A lot of very successful carpetbaggers—The Decemberists, Patterson Hood (Drive-By Truckers), The Shins, Modest Mouse, and Sleater-Kinney, to name a few—are based in Oregon, but with apologies to Esperanza Spalding, Elliott Smith, The Dandy Warhols, Everclear, and The Kingsmen, very few actually hail from the state. Portland, the state’s biggest city and America’s preeminent “whiteopia,” is where musicians migrate after they tire of Seattle and scene-ier cities, to the point where Portland has itself become a scene. Hence, if Oregon musicians were a basketball team, they’d be a talented collection of freshmen and transfers who haven’t quite jelled yet.

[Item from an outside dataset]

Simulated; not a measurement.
{"formula": "InAl3P4", "space_group": "P-43m", "property": "point defect", "of": {"defect": "In on Al's site"}, "method": {"name": "HSE06 supercell at one k-point, with the atoms relaxed from where r²SCAN left them after a search in PBEsol, and corrected for its size, with r²SCAN's changes of energy in a larger supercell of 96 atoms", "program": "VASP 6.6.1, with our DFT code for the band gap and the permittivities, and pydefect 0.10.1 for the correction", "known_error": "This sort of defect wasn't checked systematically, but donors' levels deeper than 0.1 eV were 0.3 eV from measured ones on average, and anion vacancies' 0.5 eV; those tests had no larger supercell and no relaxation in the hybrid."}, "notes": ["An electron that might trap itself beside it wasn't sought. Only the nearest neighbours are listed, so longer bonds may be left out.", "The remaining notes are on the crystal's structure and ground state.", "The gap in r²SCAN is typically 20 to 30% too narrow, by our tests."], "caution": "Some of these results are doubtful; see the notes after them.", "values": {"host_band_gap_eV": 2.41, "stable_charges": [0], "transition_levels": []}, "structure": {"cell": {"a": 5.58}, "sites": [["In", "1a", 0, 0, 0], ["Al", "3c", 0, 0.5, 0.5], ["P", "4e", 0.261, 0.261, 0.261]], "relaxed_in": "r²SCAN", "starting_structure": "an ordered model of a disordered alloy, made by putting other elements into a structure from the Materials Project or the Crystallography Open Database and relaxing it with the learned potential PET-OMat"}, "ground_state": {"method": "r²SCAN", "program": "our DFT code", "energy_above_hull_meV_per_atom": 12, "magnetic_order": "none"}, "notes_on_the_results": {"notes": ["Charges from +2 to −2 were calculated, in a supercell of 48 atoms whose images lie 9.7 Å apart. There, at one mean-value k-point, away from Γ, VASP relaxed 14 defect structures with PBEsol, and then, with r²SCAN, the best at each charge that the defect held. A relaxation stops, often at its first step in the second functional, once it is predicted to gain under 4 meV more in the first or 8 meV in the second, and that gain is counted. One that runs out of steps may have up to 50 meV left. The size correction (after Kumagai and Oba) uses a static permittivity of 10.2.", "VASP then relaxed the perfect cell and two of the defect's structures in HSE06, on the same lattice. The perfect cell's atoms moved by up to 0.01 Å, which gained 0.00 eV, and the defect's structures were given the same moves beforehand. The valence-band top is the perfect cell's highest level, moved by r²SCAN's step from its k-point to the true top, and the gap of 2.4 eV is HSE06's by our DFT code.", "With r²SCAN, VASP also relaxed the states that are stable or nearly so in a larger supercell, of 96 atoms whose images lie 13.7 Å apart, and corrected them likewise. That changed their energies by +0.01 eV at 0. HSE06 wasn't run in that cell, and its energies at those charges are given the same changes.", "The defect is neutral at every Fermi level, with no level found in the gap. No positive state was found to be stable in the gap. No negative state was found to be stable in the gap.", "Counting from the valence-band top, the study from r²SCAN's energies, in the same gap, has no level in the gap.", "At a charge of 0, it has 4 P at 2.52 Å, where Al had 4 P at 2.38 Å.", "The defect's own relaxation in HSE06 gained 0.03 eV at +2 and 0.01 eV at 0.", "HSE06 often makes so wide a gap too narrow, by a few tenths of an eV or, in the widest, by over 2 eV, so levels may lie further from one edge or both than is given, and one just inside the true gap may be missed."]}, "run_times": {"this_property": ["Our DFT code, r²SCAN single point (8 atoms, 54 k-points): 6 s on 4 vCPUs (AMD EPYC).", "Our DFT code, HSE06 single point (8 atoms, 54 k-points): 10 s on 16 vCPUs (AMD EPYC).", "Our DFT code, r²SCAN single point with band energies (8 atoms, 108 k-points, bands at 4 k-points): 5 s on 4 vCPUs (AMD EPYC).", "Our DFT code, r²SCAN DFPT Γ-point phonons, permittivity and Born charges with their ground state (8 atoms, 5×5×5 k-mesh, 5×5×5 k-mesh for the density and further k-points of its own for the field's response): 13 s on 16 vCPUs (AMD EPYC).", "pydefect, finite-size charge corrections, 16 runs: 2 to 3 s each on 4 vCPUs, summing to 37 s.", "Its runs, timed or not, include those on the perfect crystal, and the semilocal search for the defect's structures."]}}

Known mainly for its connection to bluegrass and roots music, North Carolina is the birthplace of a powerhouse collection of ultra-adventurous African-American trailblazers, including Thelonious Monk, Nina Simone, George Clinton, and Maceo Parker. The Carolina Chocolate Drops and Avett Brothers hold up the more independent end of the spectrum, while Emmylou Harris and Randy Travis are mainstream country legends. Ben Folds makes up for Fred Durst’s dreadful output in the ‘90s (he got kicked off the team at midseason for refusing to take off his backwards baseball cap during games), and perennial triple-double threat Ryan Adams is the most versatile, intriguing player in the Final Four.

Result: North Carolina pulls away in the second half to win by five points as the indefatigable Adams owns Colin Meloy on the low block down the stretch.
National championship: Gonzaga vs. North Carolina

Gonzaga’s roster is so stacked that Macklemore, the obligatory white guy at the end of the bench, hardly ever sees the floor. But after leading early, Pearl Jam’s Jeff Ament suddenly stops feeding the ball to 6’7” Krist Novoselic in the post and starts jacking ill-advised threes. Meanwhile, Adams—whose visage will be sized up for a place on the Mount Rushmore of singer-songwriter-producers by the time he’s done—plays like a white Westbrook while Clinton gets Gonzaga’s role players so high at halftime that they can barely dribble. A particularly memorable moment occurs when a trash-talking Loggins tells Travis to take a ride into the danger zone, motivating the ailing country crooner to ascend for a tomahawk jam.

Result: Gonzaga might be the better team, but on this one night—as is so often the case in the Final Four—North Carolina claims the national title on a half-court heave by Harris.